Lyra is always being told to behave, yet, she has, as her two mentors, two head-strong people who like to say "no one tells me what to do." So, soon Lyra is rebelling, and escapes from Mrs. Coulter (in a scene that, in all the discourse, is given dramatically short-shrift) and embarks on a series of adventures that entails the kidnapping of two of her friends, a hook-up with a band of the takens' parents, a countrified aeronaut (Sam Elliott, never more twinklingly courtly), and a displaced prince of a polar bear playing "Hamlet."
It's this section where the film really shines. The bears are marvels of CGI animation with wonderful actors like Ians McShane and McKellan (What? Him...again? Can they make a fantasy film without this guy?) breathing life through their vocal performances.

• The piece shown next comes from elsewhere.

{"compound": "ScInN2", "space_group": "R-3m", "system": "under uniaxial strain of -1.2% in the [1-100] direction", "method": "PBE", "average strain perpendicular to the loading direction [%]": 0.293}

One sight that made me laugh was during the Big Fight for "Polar Bear King," when Iorek Byrnison (McKellan's bear) has his armored head-piece knocked off and the camera (computer?) follows it to the edge of the ring, where the spectator-bears stare curiously dumb at it. The film is awash with pictorial touched like that, that fill in and make this world real whenever the story-telling turns miserly.
Performances are uniformly fine--though Craig under-performs. Perhaps he'll be given more to do later, although it's pretty apparent who of the characters you're supposed to be rooting for early on. Time will have to tell. But it's quite good for being half-a-movie. Certainly it makes you anticipate the sequels.
It has been reported in the news that the Vatican has been "consoled" by the film's less-than-golden opening receipts. But probably less than they were when "Deliver Us From Evil" or Spotlight underperformed.HBO is doing a marvelous 3 season series of Pullman's books, with lovely detail to the material.
* Showing off my talents as a prognosticator, the film did poorly at the box office and plans for other films in the series were canceled by NewLine. The entire series of films is being done—and done quite well—for HBO, which has so much money from "Game of Thrones," they can afford to offend the Catholic Church. By the way, with my margin or error, I have the makings to be your average pollster!
** Trouble is NewLine Cinema, which was perfectly alright with 3.5 hour versions of Tolkien, but did not want this one to be 3 hours long and so they took back the film from Chris Weitz and cut a great deal of material from it, rendering it a bit hedgy in the exposition and transition department.